What began as simple obedience turns into a negotiation, and most of the time, our own flesh wins that argument.

Today, if you hear his voice, don’t harden your hearts.” Hebrews 3:15

Think about when Jesus called his disciples. Matthew just says, “Immediately they left their nets and followed him.” No pros and cons list. No “But what if this ruins our lives?” They didn’t overthink it. No delays, no conditions. They just moved, and their lives were never the same.

Then there’s King Saul. God told him to wipe out the Amalekites completely. And Saul obeyed… well, almost. He kept the best animals and let the king live. Then he told Samuel, “I did what God asked.” Samuel’s reply cuts right to the chase: “Then why do I hear sheep bleating?” (1 Samuel 15:14). Saul didn’t outright rebel. He just delayed, tweaked things, talked himself into a compromise. But partial obedience turned out to be the same as disobedience, and it cost him everything.

Every time you delay obeying the Spirit, something happens inside you. Paul warns of a conscience that becomes “seared” ; desensitised through repeated overriding (1 Timothy 4:2). The voice does not disappear; you simply train yourself to filter it out.

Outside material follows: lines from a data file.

| formula | method | remark | predicted Tauc band gap [eV] |
|---|---|---|---|
| amorphous lanthanum silicon aluminum oxynitride (Si/(La+Si+Al) = 0.47, Al/(La+Si+Al) = 0.05, N/(N+O) = 0.38) | ML-r2SCAN with HSE06's shift | a learned potential made the glass; this method failed a lab check | 4.08 |
| a-Ge$_{0.41}$Te$_{0.31}$Sb$_{0.19}$S$_{0.09}$ | ML-r2SCAN with HSE06's shift | a learned potential made the glass; this method failed a lab check | 0.38 |
| a-Sn$_{0.54}$Ge$_{0.23}$In$_{0.16}$Al$_{0.07}$O$_{1.88}$ | ML-r2SCAN with HSE06's shift | a learned potential made the glass; this method failed a lab check | 2.55 |
| a-Zr$_{0.32}$Hf$_{0.3}$Mg$_{0.19}$Al$_{0.19}$O$_{1.72}$ | ML-r2SCAN with HSE06's shift | a learned potential made the glass; this method failed a lab check | 5.41 |
| a-Hf$_{0.5}$Zr$_{0.27}$La$_{0.14}$Al$_{0.09}$O$_{1.89}$ | ML-r2SCAN with HSE06's shift | a learned potential made the glass; this method failed a lab check | 5.36 |
| a-Nb$_{0.38}$Si$_{0.35}$La$_{0.27}$O$_{2.05}$ | ML-r2SCAN with HSE06's shift | a learned potential made the glass; this method failed a lab check | 4.62 |
| a-Al$_{0.67}$Ca$_{0.33}$O$_{1.34}$ | ML-r2SCAN with HSE06's shift | a learned potential made the glass; this method failed a lab check | 5.44 |
| amorphous Ti86Ge14 oxide | ML-r2SCAN with HSE06's shift | a learned potential made the glass; this method failed a lab check | 4.06 |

Compound & Symmetry & Case & Theory & Remark & Result \\
\hline
iron(110)/indium tantalate (010) interface & - & - & ML-r2SCAN+rVV10 with HSE06 band edges & - & Φ$_{Bn}$ 1.44 eV \\
K2MnZnSi3Au2S10 & P-1 & (110) surface, from the bulk band edges & ML-HSE & - & IP 5.56 eV \\
Ir2WO7 & P42/mmc & - & ML-r2SCAN+rVV10 & - & formation energy from the elements -1.32 eV/atom \\
glassy Zr$_{0.52}$Sr$_{0.3}$P$_{0.18}$O$_{1.79}$ & - & - & ML-r2SCAN with HSE06's shift & a learned potential made the glass; this method failed a lab check & predicted optical band gap (Tauc) 5.41 eV \\
monoclinic C$_{9}$H$_{8}$N$_{4}$ & P2$_{1}$ & - & ML-r2SCAN+rVV10 & - & formation energy from the elements 0.07 eV/atom \\
interface of strontium titanate with La$_{0.5}$Bi$_{0.5}$Al$_{0.25}$In$_{0.75}$O$_{3}$, strained to KNbO$_{3}$ (001) & - & - & an ML model of a dielectric-dependent hybrid + spin-orbit coupling & this method failed a lab check & barrier height for holes going from SrTiO$_{3}$ to La$_{0.5}$Bi$_{0.5}$Al$_{0.25}$In$_{0.75}$O$_{3}$ -0.51 eV \\
dicalcium nitride/single-layer zirconium trisulfide junction & - & - & ML-r2SCAN+rVV10 & - & unrelaxed work of adhesion 3.15 J/m^2 \\
nickel monoaluminide (110)/single-layer platinum diselenide junction & - & - & ML-r2SCAN+rVV10 with HSE06 band edges & this method failed a lab check & Φ$_{Bn}$ 1.02 eV \\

Output of a DFT surrogate for materials that may not exist.

When Ca2Si5N8 (Cc) is calculated with ML-DD-r2SCANH, the estimated bandgap is 5.61 eV.

We ran ML-HSE on Y2Sn2O5Se2 (I4/mmm) and found that its estimated bandgap is 1.46 eV.

We ran ML-HSE on Gd6ZrV2Hg3O17 (C2/m) and found that its estimated bandgap is 2.48 eV.

When LiCaMgAl2SbTe4 (P1) is calculated with ML-HSE, the estimated bandgap is 2.43 eV.

When K3Mg2SbO6 (R3) is calculated with ML-HSE, the estimated bandgap is 4.63 eV.

We ran ML-HSE on LiAl7O2N6 (C2/m) and found that its estimated bandgap is 5.22 eV.

When Al2(CN2)3 (R-3c) is calculated with ML-DD-r2SCANH, the estimated bandgap is 5.42 eV.

When Ti6Ga3FeCu2O18 (P1) is calculated with ML-HSE, the estimated bandgap is 1.81 eV.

| Compound | Space group | Method | Shear modulus [GPa] |
|---|---|---|---|
| Na2Y(CO3)2(OH) | C2/c | ML-r2SCAN+rVV10 | 25.9 |
| Ni16Si7MoO32 | #160 | ML-r2SCAN+U | 92 |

Estimates, from a fitted model

Columns: ML-estimated second-order elastic constant C33 [GPa]; ML-estimated highest zone-center phonon frequency [cm⁻¹]; ML-estimated mean atomic volume [Å³]
Mg0.029Hf0.0203Ti0.0087Al0.942N: 338 809 10.64
GaV0.7P0.3O4: 133 1137 12.69
ordered K0.5Na0.5CP: 50 1590 24.0
BaCoClF3: 68 474 17.16
CaPbO3: 187 591 13.69
F2: 11.0 1108 15.15
NiF1.23Cl0.77: 68 495 14.55
Mg0.029Sc0.0058Zr0.0232In0.942N: 222 629 15.29
Ba2(BO3)Cl (P-3m1): 68 1388 19.38
NiPb: 168 213 18.41
LuSiNi2B2: 300 745 11.57
TiB1.77Se0.2: 403 861 9.43
La2Er6In3As3S24: 94 398 22.5
InCO3: 112 1491 11.81
Lu2C0.3Si0.7: 141 424 22.3
MoMn4SiB2: 294 592 10.59
Au3Ge: 145 161 17.03
HoS4V: 114 469 21.7
Hf0.044Mg0.011Al0.912Zn0.033N: 344 830 10.78
GeC: 405 772 11.92
CuAl3: 182 348 15.41
FeSiNi4B2: 300 595 9.55
TlSb0.2Nb0.8O3: 96 872 15.69
CeW3: 307 263 18.72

# Learned estimates of DFT results for possibly hypothetical materials (not simulated directly)

| compound | space group | method | G [GPa] |
|---|---|---|---|
| Rh₃Sc₂Y₃Sm₇ | Pmmm | ML-r2SCAN | 22.4 |
| V₄Cr₂Se₉ | C2/c | ML-r2SCAN+rVV10 | 43.1 |
| Sn₆As₄OS | P1 | ML-r2SCAN | 16.4 |
| MgMn₄Ta | F4̄3m | ML-r2SCAN | 82 |
| PdSnSi | F-43m | ML-r2SCAN | 16.7 |
| BiTa₄Ba₂Fr₂Cl₂₄F₆ | P1 | ML-r2SCAN | 4.67 |
| SrZnV(AsO4)2 | P-1 | ML-r2SCAN+U | 36.5 |
| Ta₁₅Er₈C₁₄ | R3̄m | ML-r2SCAN | 118 |
| MnSr₄P₄ | P3̄m1 | ML-r2SCAN+rVV10 | 24.5 |
| In₂SiSe | I4̄2d | ML-r2SCAN | 23.4 |
| La18In4As9P2S3 | P-4m2 | ML-r2SCAN+rVV10 | 37.6 |
| HfSi2Pt3Se3O6 | Pnma | ML-r2SCAN+rVV10 | 30.1 |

Machine-learning estimates for known or invented materials

[ML-r²SCAN with HSE06 band edges] Ba2BN2F [Pnma], F vacancy (remark: further charges may be stable): (0/−1) charge transition level above the VBM = 3.36 eV
[ML-r²SCAN+rVV10] amorphous Hf0.72La0.19Sr0.09Ox (remark: a learned potential made the glass): E = 118 GPa
[ML-HSE06 hybrid DFT] CaK2Te2 [No. 164]: estimated energy band gap = 2.84 eV
[an ML model of a dielectric-dependent hybrid + SOC] KNb0.75Sb0.25O3/CaZrO3 interface, coherently strained to (001)-oriented NdScO3 (remark: this method failed a lab check): VBO (first layer − the second layer) = 0.30 eV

Estimates from a network trained on simulations for real and hypothetical materials (not calculations).

ML-DD-RSH-CAM run on K2LiGaAs2 [Cmce], As vacancy (remark: further charges may be stable) finished: acceptor level (-1/0) above Ev = 1.7 eV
Crystal, Symmetry, Method, Bulk modulus [GPa]
MgBe₁₅Ge₁₆P₃₂, "Immm, No. 71", ML-r2SCAN, 88
LiTi₃S₆, "R3̄, No. 148", ML-r2SCAN, 44
NaTiO(PO4), Pnma, ML-r2SCAN, 107
Nb2CoAl3, P-3m1, ML-r2SCAN, 161
BaPd₂, "Fd3̄m, No. 227", ML-r2SCAN, 81
KAgZrSe₃, "Cmcm, No. 63", ML-r2SCAN+rVV10, 39
LaCuTa2O7Cl, P4/mmm, ML-r2SCAN, 160
Fe₂₁InB₂₀, "Pm3̄m, No. 221", ML-r2SCAN, 235
NaErP4O12, P21/c, ML-r2SCAN, 58
Fe3C7O13S, R3c, ML-r2SCAN, 21
Zn5CN2, P1, ML-r2SCAN, 90
Ba₄Sr₂Ta₅TiPt₄, "P2₁2₁2₁, No. 19", ML-r2SCAN+rVV10, 44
compound, space group, functional, remark, highest zone-center phonon frequency [cm⁻¹]
Ca3MgIr2Ru2O12, I41/a, ML-DFT (r2SCAN), without LO-TO splitting, 706
CsNa5(PO4)2, P2/m, ML-DFT (r2SCAN), without LO-TO splitting, 1107
Sc5Y3O12, C2, ML-DFT (r2SCAN), without LO-TO splitting, 643
cubic ZnRhLi2, F-43m, ML-DFT (r2SCAN), without LO-TO splitting, 420
monoclinic SnPoSe4, P2/m, ML-r²SCAN+rVV10, without LO-TO splitting, 228
monoclinic Fe3Pa2Ca6SbO18, C2/m, ML-r²SCAN+U, without LO-TO splitting, 767
monoclinic ZnB2F8, C2/c, ML-r²SCAN+U+rVV10, without LO-TO splitting, 1257
orthorhombic GaYSr2S5, Cmc2_1, ML-DFT (r2SCAN), without LO-TO splitting, 391
rhombohedral MnPt, R-3m, ML-DFT (r2SCAN), without LO-TO splitting, 225
rhombohedral AlGeSe3, R-3, ML-r²SCAN+rVV10, without LO-TO splitting, 360
cubic TbBa2SbO6, Fm-3m, ML-DFT (r2SCAN), without LO-TO splitting, 773
SnV6O12, P-1, ML-r²SCAN+U, without LO-TO splitting, 716
monoclinic NbTa3Al4K8O20, P2_1/m, ML-DFT (r2SCAN), without LO-TO splitting, 966
tetragonal FeCdSr2O3S, P4/nmm, ML-DFT (r2SCAN), without LO-TO splitting, 593
orthorhombic PbHfO4, Pmc2_1, ML-PBE0, without LO-TO splitting, 711
orthorhombic Fe4Sr4S11, Cmmm, ML-r²SCAN+U, without LO-TO splitting, 406
monoclinic RhScLa2O6, P2_1/c, ML-DFT (r2SCAN), without LO-TO splitting, 675
TlPdPS4, I4/mcm, ML-r²SCAN+rVV10, without LO-TO splitting, 583
rhombohedral ZnSiIrO6, R-3, ML-DFT (r2SCAN), without LO-TO splitting, 797
tetragonal Fe2Nb2TiPr3O14, P4/mmm, ML-r²SCAN+U, without LO-TO splitting, 805
rhombohedral Sb2MnTe4, R-3m, ML-r²SCAN+rVV10, without LO-TO splitting, 174
cubic Ga5Sc3O12, Ia-3d, ML-DFT (r2SCAN), without LO-TO splitting, 780
NaAs, P212121, ML-r²SCAN+rVV10, without LO-TO splitting, 241
Ba2Ti3O8, C2/m, ML-PBEsol+U, without LO-TO splitting, 676
monoclinic Cr5FrS8, C2/m, ML-DFT (r2SCAN), without LO-TO splitting, 377
cubic Cr4CoZnO8, F-43m, ML-r²SCAN+U, without LO-TO splitting, 680
trigonal Sn4KCs3P4, P3, ML-r²SCAN+rVV10, without LO-TO splitting, 329
ThBiSb, P4/nmm, ML-DFT (r2SCAN), without LO-TO splitting, 143
rhombohedral CdSrSbBr, R-3m, ML-r²SCAN+rVV10, without LO-TO splitting, 158
Ti2GeO5, C2/c, ML-r²SCAN+U, without LO-TO splitting, 821
tetragonal Ba2Hf3, P4/mbm, ML-DFT (r2SCAN), without LO-TO splitting, 164
rhombohedral Ga4CdCaTe7Se, R3m, ML-r²SCAN+rVV10, without LO-TO splitting, 267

formula  symmetry  functional  peak electromechanical coupling k² of the shear thickness mode [%]
PSN  I212121  ML-DFT-r2SCAN  2
MoLi<sub>3</sub>O<sub>3</sub>N  No. 31  ML-DFT-r2SCAN  16
ScSi<sub>2</sub>TaO<sub>8</sub>  No. 119  ML-DFT-r2SCAN  2
NbVCu<sub>6</sub>Se<sub>8</sub>  No. 216  ML-DFT-r2SCAN  1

At the ML-r2SCAN level, Mg2TaTl3Co2Se9 (space group P-3m1) shows an electronic permittivity by r2SCAN of 12.2.
According to ML-HSE06, Ba2GeP4 (space group #62) has a predicted band gap of 1.32 eV.
According to ML-r2SCAN+rVV10, a (20-1)-oriented Sr2PaVS6 surface (space group #14) has an ionization potential of 4.98 eV.
According to an ML model of the study of a defect (r2SCAN, against HSE06's band edges), interstitial H in CaAl2Si2As2 (space group R-3m) (remark: further charges may be stable) has a defect's formation energy in mid-gap, under the growth that favours it of 1.21 eV.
Predictions of a model fitted to DFT for materials that may not exist (not calculations):

Formula	Symmetry	Method	Product of resistivity and mean free path [×10⁻¹⁶ Ω m²]
Sr2Pd4SnBi3	P-4m2	ML-r2SCAN+rVV10	17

But the opposite is also true. Every time you obey promptly, your hearing sharpens. Your conscience grows more sensitive. Your trust in God deepens. The flesh loses ground.

My sheep hear my voice, and I know them, and they follow me.John 10:27

Hearing and following belong together. A sheep that consistently ignores the shepherd’s voice will eventually struggle to recognise it at all.

Is there something God has been asking you to do that you have been putting off? What has kept you from doing it?
Where does the flesh most often win the negotiation in your life — fear of people, love of comfort, a need for control?
What would change in your walk with God if you committed to acting on his promptings within the day you receive them?

I tell you it gets better: through a lifetime of small, prompt acts of obedience, walking with the Spirit stops being a series of difficult decisions and becomes a way of life.